By now, visitors and locals alike will notice that Cebu is no longer a tropical recluse of an island.
The city has rapidly taken up the capital’s—that is Manila’s blueprint—progress towards a highly productive and bustling metropolis.
Tall buildings, folks in business suits, and construction sites (harbingers of more tall buildings to come) dot much of Cebu City. It's a sure signal that we’re likely to see more business suits and less floral shirts. But as the buildings go up, tokens of the old world are pulled apart—remnants of times long past, fade to rubble.
Perhaps the mesmerizing charm of Circa 1900 is the uncanny ability to re-ignite that spark of the old world. It is, after all, a complex of two beautiful colonial-period houses.

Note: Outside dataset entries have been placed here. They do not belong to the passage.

Simulation summary

Formula; Space group; System; observed; Theory; Remark; Surface energy [J/m²]
Sr2OS (11-20) surface; R-3m; 4.0 Å slab; -; DFT (PBE); -; 0.51
TiTaSiGe; Pmmn; (100) surface, 3.6 Å film; -; MACE-MPA-0 (machine-learned potential); -; 1.75
CaCuP (11-20) surface; P63/mmc; 8.1 Å slab; -; SCAN; doubtful: it includes the strain energy of another functional's geometry; 1.18
FeCoNi2; Pmmm; (110) surface, 8.0 Å film; -; PW91; doubtful: it includes the strain energy of another functional's geometry; 2.28
NbWSi4; C2/m; (100) surface, 4.0 Å film; -; DFT (PBE); -; 2.07
HfNb2Zr3C3N3 (10-10) surface; P31m; 14.3 Å slab; -; DFT (PBE); -; 2.81
PdNiSi2 (010) surface; Pmc21; 11.7 Å slab; -; DFT (PBE); doubtful: it includes the strain energy of another functional's geometry; 1.71
Pt2Si; I4/mmm; (100) surface, 9.8 Å film; -; DFT (PBE); doubtful: it includes the strain energy of another functional's geometry; 1.48
NiSi; Pmmn; (110) surface, 8.9 Å film; -; rSCAN; doubtful: it includes the strain energy of another functional's geometry; 1.03
CaCd2C3N6; C2/m; (010) surface, 16.0 Å film; -; SCAN; doubtful: it includes the strain energy of another functional's geometry; 0.56
ordered AlP0.6As0.4 (100) surface; Imm2; 5.9 Å slab; -; DFT (r2SCAN); doubtful: it includes the strain energy of another functional's geometry; 1.02
Cu; Fm-3m; (311) surface, 14.0 Å film; Cu (Fm-3m): mean surface energy 1.78 J/m²; DFT-LDA; doubtful: it includes the strain energy of another functional's geometry; 2.12
ferrite (Fe); -; (001)-oriented surface, 11.3 Å slab; Fe (δ, Im-3m): mean surface energy 1.91 J/m² (at melting point, in argon, zero creep); EAM (force field); -; 1.69
GaBAsSb (11-20) surface; R3m; 3.8 Å slab; -; PET-MAD-S 1.6 (machine-learned potential); -; 0.67
HfZr2N3 (110) surface; I4/mmm; 6.9 Å slab; -; DFT (PBE); -; 1.40
ordered Sn0.5Ge0.5Se0.5Te0.5 (010) surface; R3m; 6.3 Å slab; -; optB88-vdW; doubtful: it includes the strain energy of another functional's geometry; 0.51
K4ZnPAs (11-20) surface; R3m; 14.1 Å slab; -; MACE-MPA-0 (machine-learned potential); -; 0.28
AgCl (10-10) surface; P63mc; 14.5 Å slab; -; DFT (PBEsol); -; 0.01
Ag2Cd (100) surface; Immm; 9.1 Å slab; -; DFT (PBE); -; 0.77
FeCo (11-20) surface; P-6m2; 8.5 Å slab; -; SevenNet-l3i5 (machine-learned potential); -; 3.06
rutile RuO2 (001) surface; -; 6.2 Å slab; -; DFT (PBEsol); doubtful: it includes the strain energy of another functional's geometry; 1.88
ZrPdSn (110) surface; F-43m; 11.2 Å slab; -; vdW-DF-cx; doubtful: it includes the strain energy of another functional's geometry; 2.02
ordered Hf0.5Ti0.5O2 (100) surface; Pmn21; 7.8 Å slab; -; DFT (PBEsol); -; 0.53
ordered Cd0.5Hg0.5S0.5Te0.5 (11-20) surface; R3m; 6.6 Å slab; -; DFT (PBEsol); -; 0.23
Simulation summary

r²SCAN gives MgZr3Co4 in R-3m, rhombohedral a bulk modulus K of 128 GPa.
r²SCAN predicts that Ca2AuN in R3m has a Pugh's ratio B/G of 1.90, a v_l of 4.15 km s⁻¹, a transverse sound velocity of 2.31 km s⁻¹, a mean sound speed of 2.57 km s⁻¹, a Debye temp. of 282 K and an amorphous limit of the lattice thermal conductivity of 0.66 W/m-K.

First-principles data

The (11-20) surface of Ca4N2BrI in R-3m (5.6 Å film) was studied in PET-MAD-S 1.6 (machine-learned potential), where its surface energy equals 0.83 J/m².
With r2SCAN+D3(BJ)-ATM, we obtain for the (100) surface of BaSrCdAs2 in Cmc21 (9.0 Å film) a calculated bandgap of 0.9 eV.
With PET-OMat-S (machine-learned potential), we obtain for ScHfIrCo in F-43m a cell volume per atom of 17 Å³ per atom.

First-principles data

DFT-LDA predicts that rhombohedral gallium phosphide GaP [R-3m] (under 12 GPa pressure) has an electron effective mass of 0.26 mₑ. In the lab, GaP (zincblende, F-43m) at ambient pressure shows an electron mass of 0.35 m_e (X minimum).
DFT (PBEsol) predicts that monoclinic hafnium vanadium oxide HfVO4 [P21/c] (+1.6% [010] uniaxial strain, lateral dimensions fixed) has a net magnetization of 0.2 μ_B/atom.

Computed values

InAl<sub>4</sub>PSb<sub>4</sub> (I-4, No. 82) (at 1 GPa) was studied in r²SCAN, where its computed band gap equals 1.48 eV.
| Compound | System | Method | Remark | Result |
|---|---|---|---|---|
| wurtzite Al0.67Sc0.33N co-doped with Si on 8.33% of cation sites and C on 8.33% of anion sites | stress-free, one quasi-random Al28Sc16Si4C4N44 cell | DFT-LDA | - | static dielectric constant in the c-plane, strain-clamped 10.38; c-axis static dielectric constant, strain-clamped 15.61 |
| the reaction Al(CH3)2* + RuCl4* → Al(CH3)2Cl* + RuCl3* on Al-terminated RuAl(100) | - | harmonic transition-state theory on r²SCAN+rVV10//rev-vdW-DF2 | the same calculation in rev-vdW-DF2 missed its lab check on barriers | log10(k_f/s⁻¹) at 200 °C, per site at unit coverages 9.9; log10(k_f/s⁻¹) at 300 °C, per site at unit coverages 10.3; log10(k_f/s⁻¹) at 400 °C, per site at unit coverages 10.7 |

Calculated properties

## ZnPbF₄ (space group Cmmm, No. 65)
SevenNet-0 (machine-learned potential) results
E_f: -2.26 eV atom⁻¹

## SnHf3O8 (space group P3m1)
GGA-PBEsol results
unit cell dimension a: 6.306 Å
lattice parameter c: 10.29 Å
crystal density: 3.665 g/cm3
mean nearest-neighbour distance: 1.928 Å
shortest center-to-vertex distance in the Hf coordination polyhedron: 1.923 Å
longest center-to-vertex distance in the Hf coordination polyhedron: 1.935 Å

## CrB-type YSi (space group Cmcm), +2.4% biaxial strain in the (100) plane
RPBE results
volume: 22.8 Å3/atom

## Hf3CoNiSi3 (space group Amm2), +1.6% biaxial strain in the (001) plane, other dimensions held
SevenNet-0 (machine-learned potential) results
E(ε) − E(0): 8.636 meV per atom
half-trace of the in-plane stress tensor (compression negative): 5.441 GPa

## Ga₄AsSb₃ (space group Amm2, No. 38)
DFT-LDA results
remark: doubtful: it includes the strain energy of another functional's geometry
E_f: -0.15 eV atom⁻¹

## gallium(II) selenide, ultrathin sheet, uniaxial strain ε_xx = +0.8%, x ∥ shortest lattice vector
GGA-PBEsol results
mean nearest-neighbour distance: 2.455 Å
thickness between the outermost atoms: 4.800 Å
shortest center-to-vertex distance in the Se coordination polyhedron: 2.468 Å
longest center-to-vertex distance in the Se coordination polyhedron: 2.474 Å
in-plane transverse strain: -0.201 %

## cubic SrTiO3 (space group Pm-3m), -1.2% uniaxial strain along [110]
GGA-PBEsol results
remark: without LO-TO splitting
highest optical phonon frequency at Γ: 551 1/cm
experiment: unstrained SrTiO3 (cubic perovskite, Pm-3m): highest zone-centre phonon 546 cm⁻¹ (earlier experimental reports)

## ReMoS₃Se (space group P3m1, No. 156), ε_biax = -1% in the (0001) plane
optB88-vdW results
near-Fermi-level density of states (DOS, window half-width ≈ 0.2 eV): 0.367 states/eV per atom

## Sr2ZrRuO6 (space group I4/m), -2% biaxial strain in the (001) plane
GGA-PBEsol results
near-Fermi-level density of states (DOS, window half-width ≈ 0.2 eV): 0.260 states/eV per atom
DOS spin polarization near E_F: -93.43 %
maximum local spin moment: 1.041 μ_B
E(ε) − E(0): 11.21 meV per atom
half-trace of the in-plane stress tensor (compression negative): -6.900 GPa

## AgRbO (space group P4/nmm, No. 129)
GGA-PBEsol results
average electron effective mass: 0.64 m_0

## WPbN₂Se₂ (space group P4mm, No. 99)
r²SCAN results
calculated energy band gap: 0.00 eV

## Fe3TeO6 (space group R3), +0.75% uniaxial strain along [0001]
SevenNet-0 (machine-learned potential) results
volume: 11.6 Å3/atom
1. In2GaAs2Sb [Cm, #8], (010) slab, 8.6 Å thick film: DFT (PBEsol) CBM depth below vacuum 3.88 eV
2. rock-salt HfN, (001) slab, 11.3 Å thick film: DFT (PBEsol) ⟨d_NN⟩ 2.207 Å, distance between the top and bottom atomic planes of the slab 9.153 Å, shortest interatomic distance d_min 2.148 Å
3. LiNbO3-type MnSnO3, point defect Ga(Sn), 1 out of 8: r2SCAN meta-GGA (remark: doubtful) DOS within ~0.4 eV of E_F 0.160 states/eV per atom, spin polarisation in the vicinity of the Fermi level -6.51 %
4. K3P [P63/mmc], (10-11) surface, 8.9 Å film: r2SCAN meta-GGA (remark: doubtful: it includes the strain energy of another functional's geometry) surface formation energy 0.30 J/m2
5. Sn2SiHfO8 [Pmmm, #47]: DFT (PBEsol) directionally averaged hole effective mass (harmonic mean) 1.999 m_0
6. GaB4N5 [R3m, #160], point defect C(N) (site 1 of 5), with 6.67% carbon: r2SCAN meta-GGA lattice parameter along the a axis 2.675 Å, c-axis lattice parameter 33.59 Å, average distance from the dopant site to its nearest neighbor 1.547 Å, ΔV_atom/V_atom 0.275 %
7. L21-TiNi2Al, neutral point defect V(Ti), supercell size: 32 atoms, reference: pure elements: DFT (PBE) formation energy E_f 2.64 eV
8. LiAg3 [I4/mmm, #139]: WC DOS within ~0.4 eV of E_F 0.278 states/eV per atom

Entering the property, one is caught off-guard by just how sprawling it is; the garden winding itself over the entire property, delighting viewers as they browse from one house to the other. The more recently opened Casa Dos is on the left while Circa Uno is on the right.
I have a penchant for Casa Uno. And with some luck—likely from the fact that mum and dad are the forefronts of this place—I get to spend a lot of time there. To some extent, I grew up on that property. I crafted stories based on the observations of the regular flow of guests. It’s highly likely that I was that kid you might have seen sitting around if you visited the place around the early 2010s. My only hope is that you didn’t catch me looking at you.
Growing up, I’ve occasionally joked that I was a quality-control member of Circa 1900’s team. But for the most part, I’ve been an observer (and a story-maker as you now know). I’ve seen happy couples, families, friends, and functions of all kinds unravel here.
Over the years spent in observation, I’ve tasted my fair share of the food Casa Uno serves (see: the entire menu) and have enjoyed watching guests enjoy it too. The chef, Steve Shrimski, with a background as an executive chef in different parts of Asia, understands the homage of local ingredients and the creative use of them in drafting a menu that is exciting and delightful.
The menu is regularly changed and adjusted. The shifting seasons, what’s now good and what isn’t quite, are both taken into account. If it's available, I would order the truffled squid and prawn risotto with fragrant herbs and turmeric. It is a deliciously aromatic dish that takes care in preserving the freshness of the seafood, pairing it with olfactory gland-provoking herbs—a terrific meal enjoyed by your eyes, tongue, and nose.
Managing Partner, Eya Shrimski, a seasoned Food and Beverage executive and trainer, has selected a team of friendly and skilled staff to give the guests a terrific evening. She'll often say, “guests come for a delicious meal and return for accompanying great service”.
Casa Uno is adjoined by a beautiful garden where guests would often hang out to enjoy the outdoor breeze. It was the sort of place I’d look at and tell myself: this is where I’ll bring her on our first date. But that’s more about me than I’d like to give.
I suggest you take a walk from Casa Uno and head on over to Casa Dos, the slightly newer development that houses Cicada Tapas and Bar as well as Noshery Bakery + Sweets.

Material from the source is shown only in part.